According to the essay on Scott Nearing below, which newspaper recorded his death on its front page?

» Given text:
____________________

Writers for Conservatives, 3: Scott Nearing on “Living the Good Life.”
Instead of describing a first rate writer who has enhanced culture, I am going to devote this third essay in the series to a man who wrote over 50 books and innumerable articles but was a mediocre writer; a man to whose home thousands of admirers traveled to express their admiration — but he was a thoroughly bad person; a man whose death, in his 101st year, was solemnly recorded on the front page of The New York Times, yet he was an ardent hard-line Communist who worked all his life against his country. It sounds like a strange subject, but I hope it will shed light on matters that are presently very dark in conservative minds.

____________________

» Data extracts:
Calculated properties

In experiments on ScS (Fm-3m), the volume is 17.23 Å³/atom (diffraction). rock-salt scandium monosulfide (space group Fm-3m) was studied in MS-PBEl, where its cell volume per atom equals 18.0 Å^3/atom.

formula & symmetry & functional & result \\
\hline
YCu$_4$Zn & F$\bar{4}$3m & r²SCAN & Cu–Cu nearest-neighbor distance 2.46 Å; NN Cu–Zn separation 2.91 Å; NN Y–Cu separation 2.92 Å \\
AgAl$_5$ & Pmmm & r²SCAN & ρλ figure of merit along the worst transport axis 8.69 ×10⁻¹⁶ Ω m² \\
Ca$_3$Au$_2$Zn$_2$As$_4$ & P$\bar{3}$m1 & r²SCAN & R at λ = 450 nm 44 %; R at λ = 550 nm 45 %; R at λ = 633 nm 39 %; R at λ = 650 nm 37 % \\
K2CuFe(CN)6 & C2/m & r²SCAN & hole effective mass at 9° from the normal to the bc plane 2.7 m_e; m$_h$* (∥ b) 6.3 m_e; effective hole mass along a direction tilted 9° from the c axis 6.4 m_e \\
Ni$_5$InSe & P4/mmm & r²SCAN & D(E$_F$) 0.62 per eV per atom \\
CsKHfS$_3$ & C2/c & r2SCAN + spin-orbit coupling & SOC-corrected r2SCAN band gap 2.61 eV \\
CoNi$_2$P & Pnma & r²SCAN & cobalt site moment 1.54 Bohr magnetons; nickel site moment 0.14 Bohr magnetons \\
Mg2AgZn3 & Fmmm & r²SCAN & E$_{form}$ -0.1 eV atom⁻¹ \\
DFT results

Within r2SCAN meta-GGA, Mg2CoZn2In (C2/m) is found to have a mean bond length between the In site and its 12 nearest neighbours of 2.838 Å.

In2Cu (C2/c) was studied in r2SCAN meta-GGA, where its mean bond length between the In site and its 12 nearest neighbours equals 3.132 Å.

Within DFT (PBEsol), AgIn4 (#12) is found to have a mean bond length between the In site and its 12 nearest neighbours of 3.240 Å.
Computed values

compound & system & theory & remark & ionization potential [eV] \\
\hline
CdI2 & freestanding sheet, biaxial strain ε∥ = +1% & vdW-DF2 & - & 6.76 \\
GeSe & freestanding sheet & DFT-PBEsol & doubtful & 5.68 \\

Simulation summary

At the DFT (r2SCAN) level, a F atom occupying an O lattice site adjacent to a C atom occupying an O lattice site in bixbyite In2O3 (defect charge of +1) (remark: such values missed their lab check, which had only other elements) shows an In 3d initial-state CLS (binding-energy scale, perfect-crystal reference) of one atom at a distance of 3.7 Å from the defect centre of 0.33 eV and an In 3d initial-state CLS (binding-energy scale, perfect-crystal reference) of one atom at a distance of 5.6 Å from the defect centre of 0.60 eV.
At the DFT (r2SCAN) level, a Ga atom occupying a P lattice site in InP (indium phosphide) (defect charge of -2) (remark: such values missed their lab check, which had only other elements; one k-point can split like atoms by about 0.3 eV) shows an initial-state In 3d core-level binding-energy shift relative to the perfect crystal, averaged over 4 atoms 2.5 Å from the defect center of -1.20 eV and an initial-state P 2p core-level binding-energy shift relative to the perfect crystal, averaged over 11 atoms 4.2 Å from the defect center of -0.56 eV.
At the DFT (r2SCAN) level, interstitial O adjacent to a Sn atom occupying an In lattice site in InGaZnO4 (indium gallium zinc oxide) [P2/m, No. 10] (row-ordered Ga/Zn, charge state +1, at the In site coordinated by 6 O (2.15–2.21 Å) and the O site coordinated by 1 Ga (1.94 Å) and 3 In (2.21–2.23 Å)) (remark: such values missed their lab check, which had only other elements) shows an In 3d initial-state CLS (binding-energy scale, perfect-crystal reference) of one atom at a distance of 2.6 Å from the defect centre of 0.34 eV, a Ga 2p initial-state CLS (binding-energy scale, perfect-crystal reference) of one atom at a distance of 2.8 Å from the defect centre of 0.20 eV and an In 3d initial-state CLS (binding-energy scale, perfect-crystal reference) of one atom at a distance of 2.9 Å from the defect centre of 0.40 eV.
According to DFT (r2SCAN), Cu on Ga's site in CuAu-I ordered InGaAs2 [P-4m2] (In and Ga in alternate (001) planes (the real alloy is mostly random), charge -2) (remark: such values missed their lab check, which had only other elements; one k-point can split like atoms by about 0.3 eV) has an initial-state In 3d core-level binding-energy shift relative to the perfect crystal, averaged over 8 atoms 4.1 Å from the defect center of -0.50 eV and an initial-state Ga 2p core-level binding-energy shift relative to the perfect crystal, averaged over 4 atoms 4.1 Å from the defect center of -0.54 eV.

____________________

» Result of the task: The New York Times